> **TASK PROMPT**:
Set down exactly the lines below between the line holding "192.8 GPa | - |" and the line holding "potential PET-OMATPES, at", inclusive; no other line belongs in the answer.

(Records from a collection)
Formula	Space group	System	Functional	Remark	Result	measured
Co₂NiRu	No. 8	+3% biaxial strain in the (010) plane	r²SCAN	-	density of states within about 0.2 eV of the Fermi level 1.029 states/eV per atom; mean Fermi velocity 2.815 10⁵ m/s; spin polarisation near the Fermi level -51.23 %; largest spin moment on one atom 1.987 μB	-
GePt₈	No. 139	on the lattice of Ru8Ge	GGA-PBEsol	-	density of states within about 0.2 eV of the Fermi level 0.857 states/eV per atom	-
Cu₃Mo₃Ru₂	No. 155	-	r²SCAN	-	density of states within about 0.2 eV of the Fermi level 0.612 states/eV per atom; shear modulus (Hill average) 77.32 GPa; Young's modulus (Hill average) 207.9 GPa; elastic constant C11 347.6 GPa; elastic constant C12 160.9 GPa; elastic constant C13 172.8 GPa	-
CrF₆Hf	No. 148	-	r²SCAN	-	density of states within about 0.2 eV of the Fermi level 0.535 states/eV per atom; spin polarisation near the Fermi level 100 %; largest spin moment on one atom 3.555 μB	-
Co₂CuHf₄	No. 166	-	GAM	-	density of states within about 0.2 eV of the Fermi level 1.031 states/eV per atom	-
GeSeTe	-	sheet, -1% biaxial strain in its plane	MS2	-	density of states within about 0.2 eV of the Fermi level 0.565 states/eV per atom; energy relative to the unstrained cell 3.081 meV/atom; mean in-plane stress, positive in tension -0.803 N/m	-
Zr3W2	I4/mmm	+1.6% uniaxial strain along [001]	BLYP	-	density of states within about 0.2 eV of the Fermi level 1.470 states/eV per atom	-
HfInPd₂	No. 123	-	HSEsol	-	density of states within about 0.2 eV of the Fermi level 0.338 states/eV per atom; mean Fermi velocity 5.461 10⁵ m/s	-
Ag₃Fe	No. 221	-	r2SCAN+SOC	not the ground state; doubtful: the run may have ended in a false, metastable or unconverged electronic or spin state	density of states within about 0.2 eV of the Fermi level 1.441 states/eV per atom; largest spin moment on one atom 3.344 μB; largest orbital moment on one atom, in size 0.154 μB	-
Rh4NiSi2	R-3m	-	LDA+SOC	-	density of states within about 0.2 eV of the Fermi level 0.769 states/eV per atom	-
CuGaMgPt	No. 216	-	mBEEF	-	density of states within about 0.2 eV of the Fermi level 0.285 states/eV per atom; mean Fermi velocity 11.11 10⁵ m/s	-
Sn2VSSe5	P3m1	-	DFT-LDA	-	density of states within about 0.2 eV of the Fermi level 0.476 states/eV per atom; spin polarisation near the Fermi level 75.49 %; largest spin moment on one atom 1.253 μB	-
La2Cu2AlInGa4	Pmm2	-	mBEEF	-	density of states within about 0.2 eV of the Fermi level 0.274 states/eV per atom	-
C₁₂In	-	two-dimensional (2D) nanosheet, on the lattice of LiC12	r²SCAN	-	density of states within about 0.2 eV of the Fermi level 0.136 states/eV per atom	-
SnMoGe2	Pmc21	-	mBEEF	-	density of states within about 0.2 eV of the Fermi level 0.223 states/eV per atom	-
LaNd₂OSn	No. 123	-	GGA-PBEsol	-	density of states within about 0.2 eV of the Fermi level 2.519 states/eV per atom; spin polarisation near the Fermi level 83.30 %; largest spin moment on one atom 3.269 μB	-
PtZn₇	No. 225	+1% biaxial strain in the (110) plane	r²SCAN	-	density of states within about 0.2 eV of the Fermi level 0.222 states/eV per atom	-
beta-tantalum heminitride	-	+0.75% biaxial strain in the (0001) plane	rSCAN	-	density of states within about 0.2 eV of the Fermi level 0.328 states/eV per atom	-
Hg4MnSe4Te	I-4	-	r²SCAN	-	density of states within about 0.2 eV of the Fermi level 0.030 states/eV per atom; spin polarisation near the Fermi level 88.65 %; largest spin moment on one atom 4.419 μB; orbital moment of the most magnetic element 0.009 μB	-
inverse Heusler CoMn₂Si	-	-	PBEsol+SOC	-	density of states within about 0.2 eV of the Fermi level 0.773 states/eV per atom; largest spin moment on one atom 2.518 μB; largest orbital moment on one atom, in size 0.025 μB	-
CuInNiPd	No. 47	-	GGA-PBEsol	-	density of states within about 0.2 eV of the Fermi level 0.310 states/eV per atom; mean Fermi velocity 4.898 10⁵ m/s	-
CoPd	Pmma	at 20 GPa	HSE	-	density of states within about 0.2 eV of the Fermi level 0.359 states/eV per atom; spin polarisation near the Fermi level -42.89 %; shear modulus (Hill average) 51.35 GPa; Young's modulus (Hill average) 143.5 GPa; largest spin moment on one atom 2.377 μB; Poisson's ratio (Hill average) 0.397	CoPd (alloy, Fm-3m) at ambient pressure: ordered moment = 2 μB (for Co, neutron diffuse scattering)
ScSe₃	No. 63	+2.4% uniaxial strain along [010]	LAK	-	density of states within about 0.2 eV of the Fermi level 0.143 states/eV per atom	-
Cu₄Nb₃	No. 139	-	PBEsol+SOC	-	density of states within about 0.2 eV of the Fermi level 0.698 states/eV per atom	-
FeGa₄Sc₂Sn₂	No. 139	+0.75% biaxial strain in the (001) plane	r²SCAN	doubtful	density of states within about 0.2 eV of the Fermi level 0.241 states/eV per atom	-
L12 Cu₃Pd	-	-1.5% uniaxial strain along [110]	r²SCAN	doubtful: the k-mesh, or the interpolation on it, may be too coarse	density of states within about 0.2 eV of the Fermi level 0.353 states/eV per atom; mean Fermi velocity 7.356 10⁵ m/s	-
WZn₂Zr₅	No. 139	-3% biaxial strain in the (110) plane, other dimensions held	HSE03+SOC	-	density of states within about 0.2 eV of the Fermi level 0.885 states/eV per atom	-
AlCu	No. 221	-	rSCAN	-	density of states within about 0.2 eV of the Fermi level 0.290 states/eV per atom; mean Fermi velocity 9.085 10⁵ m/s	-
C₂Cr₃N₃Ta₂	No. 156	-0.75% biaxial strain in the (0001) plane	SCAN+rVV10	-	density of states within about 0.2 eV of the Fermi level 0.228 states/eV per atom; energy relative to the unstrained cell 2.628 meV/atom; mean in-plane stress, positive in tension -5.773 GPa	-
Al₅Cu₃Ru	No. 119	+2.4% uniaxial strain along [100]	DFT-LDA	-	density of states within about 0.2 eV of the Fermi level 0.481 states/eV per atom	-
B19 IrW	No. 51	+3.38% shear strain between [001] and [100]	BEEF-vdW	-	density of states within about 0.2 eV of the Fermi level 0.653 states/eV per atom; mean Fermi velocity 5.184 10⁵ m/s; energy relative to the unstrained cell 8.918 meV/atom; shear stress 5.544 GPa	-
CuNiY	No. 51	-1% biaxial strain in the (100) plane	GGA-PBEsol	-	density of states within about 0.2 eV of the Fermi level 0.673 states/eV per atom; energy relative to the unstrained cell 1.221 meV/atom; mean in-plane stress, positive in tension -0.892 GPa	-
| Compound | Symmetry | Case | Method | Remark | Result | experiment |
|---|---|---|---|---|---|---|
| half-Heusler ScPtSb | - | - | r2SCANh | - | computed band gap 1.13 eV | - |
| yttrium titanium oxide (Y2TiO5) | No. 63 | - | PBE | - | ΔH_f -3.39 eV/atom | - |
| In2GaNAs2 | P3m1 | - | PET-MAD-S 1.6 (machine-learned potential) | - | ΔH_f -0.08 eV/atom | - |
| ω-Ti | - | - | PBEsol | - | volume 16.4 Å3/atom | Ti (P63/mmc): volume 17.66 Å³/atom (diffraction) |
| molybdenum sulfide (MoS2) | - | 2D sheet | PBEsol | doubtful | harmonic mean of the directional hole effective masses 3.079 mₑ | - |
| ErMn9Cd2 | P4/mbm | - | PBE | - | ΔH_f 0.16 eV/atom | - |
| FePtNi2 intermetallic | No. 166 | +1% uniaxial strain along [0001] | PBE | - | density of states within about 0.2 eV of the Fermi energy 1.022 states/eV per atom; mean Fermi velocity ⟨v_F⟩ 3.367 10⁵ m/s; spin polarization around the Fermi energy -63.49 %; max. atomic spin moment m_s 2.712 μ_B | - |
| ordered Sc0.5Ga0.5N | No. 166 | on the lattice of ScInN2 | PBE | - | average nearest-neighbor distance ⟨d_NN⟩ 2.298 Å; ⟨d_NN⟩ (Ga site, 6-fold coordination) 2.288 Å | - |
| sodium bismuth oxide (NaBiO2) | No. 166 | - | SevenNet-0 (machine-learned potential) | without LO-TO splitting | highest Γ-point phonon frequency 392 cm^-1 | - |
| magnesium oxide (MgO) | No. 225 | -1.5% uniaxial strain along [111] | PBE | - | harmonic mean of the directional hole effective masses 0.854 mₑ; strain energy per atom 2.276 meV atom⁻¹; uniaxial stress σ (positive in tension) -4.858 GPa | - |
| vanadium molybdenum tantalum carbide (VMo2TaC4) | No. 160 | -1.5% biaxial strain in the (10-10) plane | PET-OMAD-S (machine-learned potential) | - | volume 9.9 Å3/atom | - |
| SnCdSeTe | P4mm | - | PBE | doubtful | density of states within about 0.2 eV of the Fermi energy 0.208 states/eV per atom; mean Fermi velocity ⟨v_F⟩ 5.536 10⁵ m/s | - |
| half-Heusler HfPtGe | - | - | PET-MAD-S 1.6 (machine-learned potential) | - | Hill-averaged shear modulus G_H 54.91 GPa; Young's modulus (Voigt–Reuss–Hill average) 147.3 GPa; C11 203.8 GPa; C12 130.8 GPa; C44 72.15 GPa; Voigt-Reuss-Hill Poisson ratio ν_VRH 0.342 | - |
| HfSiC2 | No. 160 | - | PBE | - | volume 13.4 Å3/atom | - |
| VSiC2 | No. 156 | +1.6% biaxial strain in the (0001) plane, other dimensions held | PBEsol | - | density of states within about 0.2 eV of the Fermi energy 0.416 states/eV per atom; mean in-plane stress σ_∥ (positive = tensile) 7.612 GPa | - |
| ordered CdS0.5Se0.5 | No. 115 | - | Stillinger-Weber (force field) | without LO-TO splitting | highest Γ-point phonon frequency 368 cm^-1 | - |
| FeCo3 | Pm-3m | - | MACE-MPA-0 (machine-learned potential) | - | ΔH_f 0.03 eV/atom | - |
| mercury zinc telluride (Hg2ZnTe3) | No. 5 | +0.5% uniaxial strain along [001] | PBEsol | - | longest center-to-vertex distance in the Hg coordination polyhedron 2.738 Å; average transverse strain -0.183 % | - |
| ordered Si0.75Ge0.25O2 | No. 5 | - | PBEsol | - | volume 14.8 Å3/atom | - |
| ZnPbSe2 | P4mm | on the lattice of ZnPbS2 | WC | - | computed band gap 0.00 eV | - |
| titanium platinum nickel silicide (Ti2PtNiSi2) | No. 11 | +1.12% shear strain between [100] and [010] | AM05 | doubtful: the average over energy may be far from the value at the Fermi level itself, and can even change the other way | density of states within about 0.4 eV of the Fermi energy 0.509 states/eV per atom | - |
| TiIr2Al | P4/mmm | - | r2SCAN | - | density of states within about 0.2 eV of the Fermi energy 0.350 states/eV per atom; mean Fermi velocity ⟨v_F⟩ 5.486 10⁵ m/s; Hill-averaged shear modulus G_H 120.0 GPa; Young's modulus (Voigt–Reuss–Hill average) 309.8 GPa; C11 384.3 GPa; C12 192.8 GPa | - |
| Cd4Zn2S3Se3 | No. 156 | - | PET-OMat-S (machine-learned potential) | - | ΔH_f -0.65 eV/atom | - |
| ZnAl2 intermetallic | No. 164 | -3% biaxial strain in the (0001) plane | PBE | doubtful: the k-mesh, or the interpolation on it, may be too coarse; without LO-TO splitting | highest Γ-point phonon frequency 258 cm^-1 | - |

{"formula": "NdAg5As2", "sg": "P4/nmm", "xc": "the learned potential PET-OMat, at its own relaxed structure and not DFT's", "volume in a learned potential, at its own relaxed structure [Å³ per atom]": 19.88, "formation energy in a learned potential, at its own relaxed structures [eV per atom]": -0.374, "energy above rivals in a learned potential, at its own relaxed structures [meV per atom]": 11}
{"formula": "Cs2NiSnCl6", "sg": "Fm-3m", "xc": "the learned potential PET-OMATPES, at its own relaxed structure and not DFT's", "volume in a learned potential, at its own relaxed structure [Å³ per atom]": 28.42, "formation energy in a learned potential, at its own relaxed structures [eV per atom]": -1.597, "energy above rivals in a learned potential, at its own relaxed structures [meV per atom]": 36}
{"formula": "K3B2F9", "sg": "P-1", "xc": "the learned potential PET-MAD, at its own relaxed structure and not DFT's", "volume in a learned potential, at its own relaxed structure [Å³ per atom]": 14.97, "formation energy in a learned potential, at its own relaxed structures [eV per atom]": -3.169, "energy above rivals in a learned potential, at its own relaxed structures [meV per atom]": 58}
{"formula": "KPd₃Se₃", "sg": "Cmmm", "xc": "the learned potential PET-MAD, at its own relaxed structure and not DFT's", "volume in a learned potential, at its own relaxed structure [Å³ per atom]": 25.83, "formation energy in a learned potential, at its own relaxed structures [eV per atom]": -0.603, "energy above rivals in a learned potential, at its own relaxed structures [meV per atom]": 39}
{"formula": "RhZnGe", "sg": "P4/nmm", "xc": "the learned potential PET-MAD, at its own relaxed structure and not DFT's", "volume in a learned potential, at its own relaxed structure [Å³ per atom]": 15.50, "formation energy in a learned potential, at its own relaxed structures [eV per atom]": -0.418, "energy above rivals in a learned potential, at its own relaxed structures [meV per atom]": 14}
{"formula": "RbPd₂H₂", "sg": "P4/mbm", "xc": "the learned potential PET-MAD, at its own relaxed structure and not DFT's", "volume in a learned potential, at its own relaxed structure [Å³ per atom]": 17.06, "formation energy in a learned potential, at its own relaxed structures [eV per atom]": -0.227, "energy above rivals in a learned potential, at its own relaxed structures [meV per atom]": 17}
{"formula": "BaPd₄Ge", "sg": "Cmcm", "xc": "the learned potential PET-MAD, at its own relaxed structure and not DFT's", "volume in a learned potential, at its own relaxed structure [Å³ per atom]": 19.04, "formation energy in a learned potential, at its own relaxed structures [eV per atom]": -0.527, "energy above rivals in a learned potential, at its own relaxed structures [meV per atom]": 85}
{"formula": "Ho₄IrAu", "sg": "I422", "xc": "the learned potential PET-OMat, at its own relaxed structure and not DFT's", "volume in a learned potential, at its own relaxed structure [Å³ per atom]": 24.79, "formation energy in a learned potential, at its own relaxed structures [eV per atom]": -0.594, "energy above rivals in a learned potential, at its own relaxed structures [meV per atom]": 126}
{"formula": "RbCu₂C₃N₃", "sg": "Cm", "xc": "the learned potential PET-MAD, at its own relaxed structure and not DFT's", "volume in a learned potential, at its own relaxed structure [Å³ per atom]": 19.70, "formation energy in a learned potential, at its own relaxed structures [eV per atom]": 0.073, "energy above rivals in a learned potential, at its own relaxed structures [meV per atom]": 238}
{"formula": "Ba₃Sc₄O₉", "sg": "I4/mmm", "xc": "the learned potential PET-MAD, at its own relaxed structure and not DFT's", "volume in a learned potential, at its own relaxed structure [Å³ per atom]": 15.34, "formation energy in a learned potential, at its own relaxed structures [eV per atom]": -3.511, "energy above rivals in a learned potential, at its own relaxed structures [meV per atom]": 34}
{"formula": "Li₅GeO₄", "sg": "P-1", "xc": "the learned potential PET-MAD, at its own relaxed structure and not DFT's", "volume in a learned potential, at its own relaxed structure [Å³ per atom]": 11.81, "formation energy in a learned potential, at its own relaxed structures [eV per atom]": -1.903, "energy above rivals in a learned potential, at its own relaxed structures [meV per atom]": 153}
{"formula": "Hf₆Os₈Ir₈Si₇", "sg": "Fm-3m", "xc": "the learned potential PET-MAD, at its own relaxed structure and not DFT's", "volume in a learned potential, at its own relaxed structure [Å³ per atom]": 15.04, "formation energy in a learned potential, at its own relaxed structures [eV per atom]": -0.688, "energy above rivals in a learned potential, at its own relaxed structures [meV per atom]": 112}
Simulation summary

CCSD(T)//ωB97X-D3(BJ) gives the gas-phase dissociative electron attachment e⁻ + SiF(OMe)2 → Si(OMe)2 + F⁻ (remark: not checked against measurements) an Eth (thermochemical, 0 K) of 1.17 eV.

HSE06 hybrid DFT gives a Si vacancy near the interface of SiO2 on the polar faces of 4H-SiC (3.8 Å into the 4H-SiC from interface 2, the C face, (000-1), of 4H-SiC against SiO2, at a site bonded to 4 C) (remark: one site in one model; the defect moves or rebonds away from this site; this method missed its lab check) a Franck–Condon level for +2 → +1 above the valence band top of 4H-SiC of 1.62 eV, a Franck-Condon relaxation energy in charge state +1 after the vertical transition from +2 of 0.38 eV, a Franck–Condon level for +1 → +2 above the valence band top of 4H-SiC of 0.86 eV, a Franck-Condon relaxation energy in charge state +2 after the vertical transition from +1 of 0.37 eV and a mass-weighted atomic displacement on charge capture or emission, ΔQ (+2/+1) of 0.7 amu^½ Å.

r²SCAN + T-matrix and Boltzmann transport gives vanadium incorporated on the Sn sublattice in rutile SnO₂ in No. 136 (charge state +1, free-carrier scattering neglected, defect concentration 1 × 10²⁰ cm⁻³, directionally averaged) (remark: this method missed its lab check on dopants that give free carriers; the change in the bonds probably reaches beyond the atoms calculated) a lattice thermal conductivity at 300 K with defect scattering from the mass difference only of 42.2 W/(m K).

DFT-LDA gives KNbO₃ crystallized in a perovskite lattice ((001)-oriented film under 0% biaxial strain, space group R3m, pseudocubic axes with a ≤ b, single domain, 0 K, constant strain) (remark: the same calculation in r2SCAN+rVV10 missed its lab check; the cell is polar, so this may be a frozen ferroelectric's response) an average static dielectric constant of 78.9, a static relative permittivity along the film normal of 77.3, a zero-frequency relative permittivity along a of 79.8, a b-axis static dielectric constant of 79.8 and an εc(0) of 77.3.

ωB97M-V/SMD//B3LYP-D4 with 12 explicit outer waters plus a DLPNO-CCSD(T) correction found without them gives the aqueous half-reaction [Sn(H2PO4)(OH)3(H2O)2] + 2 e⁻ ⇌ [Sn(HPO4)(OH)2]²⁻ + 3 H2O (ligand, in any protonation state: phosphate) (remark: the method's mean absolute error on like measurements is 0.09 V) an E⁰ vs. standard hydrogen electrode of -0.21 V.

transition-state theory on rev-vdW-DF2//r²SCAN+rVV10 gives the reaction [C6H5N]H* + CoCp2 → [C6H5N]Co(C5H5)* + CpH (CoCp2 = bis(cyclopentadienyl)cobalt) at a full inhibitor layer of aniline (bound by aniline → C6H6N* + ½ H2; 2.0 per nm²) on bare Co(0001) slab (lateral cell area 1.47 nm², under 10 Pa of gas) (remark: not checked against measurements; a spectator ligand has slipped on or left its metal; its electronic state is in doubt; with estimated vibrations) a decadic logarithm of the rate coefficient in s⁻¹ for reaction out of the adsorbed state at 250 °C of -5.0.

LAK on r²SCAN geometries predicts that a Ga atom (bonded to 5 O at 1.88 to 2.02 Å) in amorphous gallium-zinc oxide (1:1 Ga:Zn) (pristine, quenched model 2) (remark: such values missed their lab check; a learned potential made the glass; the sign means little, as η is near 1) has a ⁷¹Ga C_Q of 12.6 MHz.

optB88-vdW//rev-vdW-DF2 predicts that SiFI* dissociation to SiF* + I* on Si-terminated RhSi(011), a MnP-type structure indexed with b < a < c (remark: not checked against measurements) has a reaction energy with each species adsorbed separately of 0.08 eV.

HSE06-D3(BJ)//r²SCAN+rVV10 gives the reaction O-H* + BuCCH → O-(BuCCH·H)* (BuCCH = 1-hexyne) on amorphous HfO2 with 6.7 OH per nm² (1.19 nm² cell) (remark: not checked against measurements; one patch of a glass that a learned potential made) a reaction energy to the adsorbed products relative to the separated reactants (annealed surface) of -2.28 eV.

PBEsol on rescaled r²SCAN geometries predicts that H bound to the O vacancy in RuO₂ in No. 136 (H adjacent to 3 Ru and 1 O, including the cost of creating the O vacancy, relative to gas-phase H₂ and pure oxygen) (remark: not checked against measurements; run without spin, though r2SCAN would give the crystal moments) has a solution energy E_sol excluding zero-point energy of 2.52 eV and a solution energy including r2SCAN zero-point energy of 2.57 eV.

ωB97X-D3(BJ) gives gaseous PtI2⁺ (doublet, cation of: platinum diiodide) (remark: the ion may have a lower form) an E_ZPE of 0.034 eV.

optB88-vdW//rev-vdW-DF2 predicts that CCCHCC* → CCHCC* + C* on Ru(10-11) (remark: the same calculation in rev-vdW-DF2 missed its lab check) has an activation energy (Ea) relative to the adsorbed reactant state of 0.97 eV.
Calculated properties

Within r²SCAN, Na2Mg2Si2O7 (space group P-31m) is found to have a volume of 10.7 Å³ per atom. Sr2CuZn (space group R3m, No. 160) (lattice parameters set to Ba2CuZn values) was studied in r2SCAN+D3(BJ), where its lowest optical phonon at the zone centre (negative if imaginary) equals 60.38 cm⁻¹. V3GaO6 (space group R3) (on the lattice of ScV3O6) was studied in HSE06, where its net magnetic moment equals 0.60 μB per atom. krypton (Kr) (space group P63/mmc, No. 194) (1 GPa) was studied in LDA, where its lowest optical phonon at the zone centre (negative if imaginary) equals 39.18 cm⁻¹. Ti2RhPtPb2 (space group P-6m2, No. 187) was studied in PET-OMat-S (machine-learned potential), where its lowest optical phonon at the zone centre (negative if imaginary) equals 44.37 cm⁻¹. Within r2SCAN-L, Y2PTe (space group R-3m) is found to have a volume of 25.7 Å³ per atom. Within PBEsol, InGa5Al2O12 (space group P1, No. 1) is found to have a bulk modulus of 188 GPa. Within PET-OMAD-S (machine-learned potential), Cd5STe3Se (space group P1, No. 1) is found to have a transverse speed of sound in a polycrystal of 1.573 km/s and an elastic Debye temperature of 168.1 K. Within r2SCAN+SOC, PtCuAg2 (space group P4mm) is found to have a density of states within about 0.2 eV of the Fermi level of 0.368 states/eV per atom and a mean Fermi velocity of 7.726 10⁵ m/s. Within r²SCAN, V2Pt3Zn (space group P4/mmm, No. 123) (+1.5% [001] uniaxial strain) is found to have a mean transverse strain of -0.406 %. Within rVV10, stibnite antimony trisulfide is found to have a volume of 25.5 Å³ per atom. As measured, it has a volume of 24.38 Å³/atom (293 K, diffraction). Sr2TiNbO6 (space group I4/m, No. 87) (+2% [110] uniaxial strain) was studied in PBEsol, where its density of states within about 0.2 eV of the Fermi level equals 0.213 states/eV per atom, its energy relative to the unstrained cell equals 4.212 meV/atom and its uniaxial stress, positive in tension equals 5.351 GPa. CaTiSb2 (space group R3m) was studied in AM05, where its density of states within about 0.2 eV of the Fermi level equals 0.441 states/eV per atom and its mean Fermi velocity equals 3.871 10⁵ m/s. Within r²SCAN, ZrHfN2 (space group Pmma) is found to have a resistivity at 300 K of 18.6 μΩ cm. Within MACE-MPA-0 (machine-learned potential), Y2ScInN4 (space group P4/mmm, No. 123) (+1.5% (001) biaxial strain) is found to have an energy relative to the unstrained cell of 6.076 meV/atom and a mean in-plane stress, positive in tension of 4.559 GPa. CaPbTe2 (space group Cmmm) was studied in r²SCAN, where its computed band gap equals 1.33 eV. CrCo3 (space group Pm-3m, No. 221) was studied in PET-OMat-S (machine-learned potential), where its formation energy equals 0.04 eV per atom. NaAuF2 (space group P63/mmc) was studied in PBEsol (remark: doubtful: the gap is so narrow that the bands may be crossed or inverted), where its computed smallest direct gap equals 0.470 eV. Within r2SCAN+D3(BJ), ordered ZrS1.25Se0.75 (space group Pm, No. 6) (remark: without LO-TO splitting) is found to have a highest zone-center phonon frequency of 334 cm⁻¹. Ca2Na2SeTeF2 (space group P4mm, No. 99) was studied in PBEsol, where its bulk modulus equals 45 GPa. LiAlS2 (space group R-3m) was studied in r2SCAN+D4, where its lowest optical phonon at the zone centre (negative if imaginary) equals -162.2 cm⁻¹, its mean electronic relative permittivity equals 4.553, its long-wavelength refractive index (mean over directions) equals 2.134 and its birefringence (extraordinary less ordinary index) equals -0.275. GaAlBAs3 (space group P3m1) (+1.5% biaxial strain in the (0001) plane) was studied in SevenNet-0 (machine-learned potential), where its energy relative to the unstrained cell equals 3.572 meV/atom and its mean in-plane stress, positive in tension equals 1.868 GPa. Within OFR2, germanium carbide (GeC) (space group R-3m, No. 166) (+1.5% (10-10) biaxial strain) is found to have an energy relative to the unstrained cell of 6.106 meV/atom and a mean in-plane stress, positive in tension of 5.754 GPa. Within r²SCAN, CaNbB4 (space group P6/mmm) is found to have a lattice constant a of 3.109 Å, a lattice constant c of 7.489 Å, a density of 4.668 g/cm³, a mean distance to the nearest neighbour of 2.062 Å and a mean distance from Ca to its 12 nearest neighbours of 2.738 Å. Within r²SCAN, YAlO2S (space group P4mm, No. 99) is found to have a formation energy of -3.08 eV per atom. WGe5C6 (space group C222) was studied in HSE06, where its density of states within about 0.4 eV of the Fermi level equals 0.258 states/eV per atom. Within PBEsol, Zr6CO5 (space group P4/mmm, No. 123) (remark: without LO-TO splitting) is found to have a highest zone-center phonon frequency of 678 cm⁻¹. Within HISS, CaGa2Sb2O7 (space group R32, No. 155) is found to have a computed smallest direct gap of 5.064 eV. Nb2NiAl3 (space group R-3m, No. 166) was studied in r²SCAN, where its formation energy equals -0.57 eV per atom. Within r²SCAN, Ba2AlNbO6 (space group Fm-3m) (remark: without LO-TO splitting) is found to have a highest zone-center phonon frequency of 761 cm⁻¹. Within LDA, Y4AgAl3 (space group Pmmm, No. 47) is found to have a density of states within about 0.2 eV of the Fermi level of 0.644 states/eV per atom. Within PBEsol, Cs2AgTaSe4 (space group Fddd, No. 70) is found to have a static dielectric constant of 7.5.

> **TASK SOLUTION**:
| TiIr2Al | P4/mmm | - | r2SCAN | - | density of states within about 0.2 eV of the Fermi energy 0.350 states/eV per atom; mean Fermi velocity ⟨v_F⟩ 5.486 10⁵ m/s; Hill-averaged shear modulus G_H 120.0 GPa; Young's modulus (Voigt–Reuss–Hill average) 309.8 GPa; C11 384.3 GPa; C12 192.8 GPa | - |
| Cd4Zn2S3Se3 | No. 156 | - | PET-OMat-S (machine-learned potential) | - | ΔH_f -0.65 eV/atom | - |
| ZnAl2 intermetallic | No. 164 | -3% biaxial strain in the (0001) plane | PBE | doubtful: the k-mesh, or the interpolation on it, may be too coarse; without LO-TO splitting | highest Γ-point phonon frequency 258 cm^-1 | - |

{"formula": "NdAg5As2", "sg": "P4/nmm", "xc": "the learned potential PET-OMat, at its own relaxed structure and not DFT's", "volume in a learned potential, at its own relaxed structure [Å³ per atom]": 19.88, "formation energy in a learned potential, at its own relaxed structures [eV per atom]": -0.374, "energy above rivals in a learned potential, at its own relaxed structures [meV per atom]": 11}
{"formula": "Cs2NiSnCl6", "sg": "Fm-3m", "xc": "the learned potential PET-OMATPES, at its own relaxed structure and not DFT's", "volume in a learned potential, at its own relaxed structure [Å³ per atom]": 28.42, "formation energy in a learned potential, at its own relaxed structures [eV per atom]": -1.597, "energy above rivals in a learned potential, at its own relaxed structures [meV per atom]": 36}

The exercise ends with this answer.